Occupation: Family law information officer/mediator—I work for the provincial government helping divorced/separated parents primarily with calculating child support. I love my job beyond words. In short, I get to help emotionally charged people understand an often intimidating process in a way that empowers them to feel more in control.
Personal life: Divorced in February 2009 after 19-year marriage; one child (age 11); I own a home with approximately $100,000 equity, and my ex and I set up a Registered Education Savings Plan (the Canadian college savings plan) for our daughter before she was born. I also have a pension plan through my employer and am contributing monthly to my Registered Retirement Savings Plan. I have two university degrees and am starting a master's degree in applied integrated studies through Athabasca University.

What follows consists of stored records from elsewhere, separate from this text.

First-principles data

Formula	Space group	Case	Functional	Remark	Result	experiment
PdAuSn8	C222	8 GPa	DFT-PBE	-	a-axis length 6.372 Å; b lattice parameter 11.39 Å; cell parameter along the c axis 6.322 Å; ρ_calc 9.066 g/cm³; average nearest-neighbor distance 2.766 Å; d_min(Au–first shell) 2.810 Å	-
Co3NiSi8	R-3m	biaxial ε∥ = -2%, (0001) plane	DFT-r2SCAN	-	D(E) averaged from about 0.4 eV below to about 0.4 eV above EF 0.241 states/eV per atom	-
Li4ZrCO6	C2	16 GPa	DFT-PBEsol	-	theoretical minimum direct energy gap 4.277 eV	-
collapsed tetragonal CaFe2As2	I4/mmm	-2.4% biaxial strain in the (110) plane	PET-OMat-S (machine-learned potential)	without LO-TO splitting	highest phonon wavenumber at q = 0 (without LO–TO splitting) 327 cm^-1	-
FeCo3	Pm-3m	-	SCAN	-	formation energy from the elements -0.1 eV per atom	-
ZrTiO4	Cmmm	+0.75% uniaxial strain along [001]	DFT-PBE	without LO-TO splitting	highest phonon wavenumber at q = 0 (without LO–TO splitting) 760 cm^-1	unstrained ZrTiO4 (alloy, Pbcn): highest zone-centre phonon 799 cm⁻¹ (Raman spectroscopy)
Li2Ag3In3	Cm	biaxial ε∥ = +3%, (001) plane	PBE+D3(BJ)	-	total energy per atom referenced to zero strain 10.86 meV atom⁻¹; mean in-plane stress σ∥ (positive = tensile) 3.026 GPa	-
LiNiOS	R3m	-	MACE-MPA-0 (machine-learned potential)	-	V/N 12 A^3/atom	-
rock-salt InN	Fm-3m	-	DFT-r2SCAN	-	Poisson's ratio (Voigt–Reuss–Hill average) 0.255; polycrystalline P-wave velocity 6.309 km/s; speed of sound (shear waves, polycrystal) 3.619 km/s; θD from elastic constants 514.0 K	InN (P63mc): Debye temperature 660 K (calorimetric, fit over narrow temperature range, heat capacity Debye fit)
Fe2HfO4	Fd-3m	-	DFT (LDA)	-	magnetization M 1.1 μB per atom	-
MnSiN2 (manganese silicon nitride)	Cm	-	MACE-MPA-0 (machine-learned potential)	-	Hill-averaged shear modulus GH 88.05 GPa; Young's modulus E in the Hill approximation 216.4 GPa; Poisson's ratio (Voigt–Reuss–Hill average) 0.229; polycrystalline P-wave velocity 7.518 km/s; speed of sound (shear waves, polycrystal) 4.459 km/s; θD from elastic constants 673.4 K	-
Y2Te3 (yttrium sesquitelluride)	-	2D slab	DFT-PBE	-	average in-plane Young's modulus Y2D 54.00 N/m	-
HfZr2Nb2N5	R3m	uniaxially strained by +0.5% along [0001]	DFT-r2SCAN	-	⟨ε⊥⟩ -0.162 %	-
zinc-blende GaP	F-43m	-2% biaxial strain in the (001) plane	HSE06@PBE	-	theoretical minimum direct energy gap 2.585 eV	unstrained GaP (zincblende, F-43m): smallest direct gap 2.78 eV (300 K, at zone centre)
NbRuRhCo	Pmmm	+4.5% biaxial strain in the (001) plane, other dimensions held	PW91	-	theoretical band gap Eg 0.0 eV	-
PbGe	F-43m	at the lattice parameters of PbSn	DFT-PBE	-	average nearest-neighbor distance 2.972 Å; average distance from the Ge site to its 4 nearest neighbors 2.972 Å	-
BaAu2ZrSe4	Imm2	-	DFT (LDA)	-	theoretical band gap Eg 0.0 eV	-
ordered Zr0.75Ti0.25O2	I-42m	biaxial ε∥ = -1.5%, (001) plane	MACE-MPA-0 (machine-learned potential)	-	V/N 11 A^3/atom	-
PbSrTi2O6	P4mm	+1.5% uniaxial strain along [110]	DFT-PBE	-	a-axis length 3.952 Å; ρ_calc 6.413 g/cm³; average nearest-neighbor distance 2.056 Å; d_min(Ti–first shell) 1.813 Å; maximum first-shell Ti–neighbour separation r_max 1.989 Å	-
NiAuSn8	C222	uniaxially strained by +4.5% along [001]	DFT-PBE	-	D(E) averaged from about 0.2 eV below to about 0.2 eV above EF 0.431 states/eV per atom; uniaxial stress σ (positive in tension) 3.345 GPa	-
GeSi2N4	R3m	-	DFT-HSE06	-	theoretical band gap Eg 3.9 eV	-
ordered LiTa0.5Nb0.5O3	P4/m	-	DFT (LDA)	-	theoretical minimum direct energy gap 2.317 eV	-
BeMg3Hg3Se7	R3m	-	PBEsol+D3(BJ)	doubtful: the gap is so narrow that the bands may be inverted	hole effective mass mh* harmonically averaged over directions 0.156 m_e	-
Sn2CGe	P-4m2	-	SevenNet-l3i5 (machine-learned potential)	-	lowest Γ-point phonon frequency excluding acoustic modes (imaginary reported as negative) 72.96 cm^-1	-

Calculated properties

DFT (PBEsol) run on CaRu2C2 in I4/mmm, (100) surface, 3.8 Å film finished: workfunction = 4.34 eV
MS-PBEl run on TaGeTe4 in Cmc21 finished: density of states within about 0.4 eV of the Fermi energy = 0.396 states/eV per atom
DFT (PBEsol) run on Ge8SiSn5 in No. 8, indium incorporated on the tin sublattice (In_Sn) (site 2 of 5), sublattice concentration 1/15 finished: density of states within about 0.4 eV of the Fermi energy = 0.114 states/eV per atom
hybrid DFT (HSE06) run on Ga2MgSe2Te2 in No. 5 finished: calculated max. energy gap near E_F = 2.372 eV, calculated E_gap (HOMO-LUMO) = 2.372 eV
| Formula | Case | Theory | Remark | Onset of the O K-edge absorption (where the cross-section reaches 0.25 Mb) [eV] | Centroid of the O K-edge absorption (over 528 to 548 eV) [eV] | Peak energy of the O K-edge absorption (1st of 3 peaks) [eV] | Peak energy of the O K-edge absorption (2nd of 3 peaks) [eV] | Peak energy of the O K-edge absorption (3rd of 3 peaks) [eV] |
|---|---|---|---|---|---|---|---|---|
| non-crystalline InGaZnO<sub>4</sub> formed by cooling at 3 kelvin per picosecond | O atom (neighbours Ga at 1.94 Å (which has 5 O), Zn at 2.01 Å (4 O), In at 2.06 Å (4 O); 2.79 Å from the defect) at an O vacancy (charge 0; the missing O was bonded to 1 Ga and 2 Zn; nearest metals Ga at 1.4 Å, Zn at 1.8 Å, Zn at 1.9 Å, Ga at 2.9 Å and Ga at 3.0 Å), spectrum broadened by 1 eV, photon energies calibrated using the experimental ZnO peak | r2SCAN with a full core hole | such values missed their lab check; a learned potential made the glass | 531.11 | 538.63 | 534.6 | 539.1 | 547.4 |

Computed values

Task: estimate the LDA result for a 2D sheet of Sn3S2Se4 in C2/m (2 layers).
Answer: cleaving energy 0.20 J m-2

Task: estimate the GGA-PBEsol result for the (001) face of PtNi2 in I4_1/amd (11.0 Å film).
Answer: calculated band gap 0.00 eV

Q: What does HISS give for the (110) face of YbPb in P4/mmm (10.0 Å film)?
A: The work function Φ is 3.10 eV.

Q: What does GGA-PBEsol give for the (311) face of L12 Pt3Al (3.5 Å film) (remark: doubtful)?
A: The electronic density of states near the Fermi level (within about 0.2 eV) is 1.067 states/eV per atom.

Q: What does r²SCAN give for neutral antisite Pt on the Al sublattice in MgPt2Al in P4/mmm (32-atom cell)?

Biggest financial concerns: Getting control and saving up a safety cushion. My marriage ended, in part, due to both me and my former spouse not dealing consciously with our finances. He assumed I knew what I was doing, and I really didn't. I could not bear to say no to him when he wanted something, and we ended up in a lot of debt with no savings.
I am not making the same mistakes I did for years and am focused on paying down debt—I owe approximately $20,000, not including my mortgage—and have a plan to be debt-free within two years.
Lessons learned from The Difference: That "regular" people can have financial security. The whole philosophy of the book—that financial management and security are only parts of a full life—fits with the more holistic view I now have about my life. Looking back, I see how out of balance my life was and found that when I started working on facing my own role in the breakdown of my marriage and started dealing with my relationship with the Divine and began getting a handle on my money (including already paying off close to $30,000 since my separation and setting up a regular savings program) and got better at looking after my physical well-being, everything has come together to where I have a sense of peace that I never thought was possible.
Favorite chapter from The Difference: The chapter on following your gut and taking intelligent risks. I've always believed that there are smart risks and dumb risks. I try to take the smart ones as much as possible.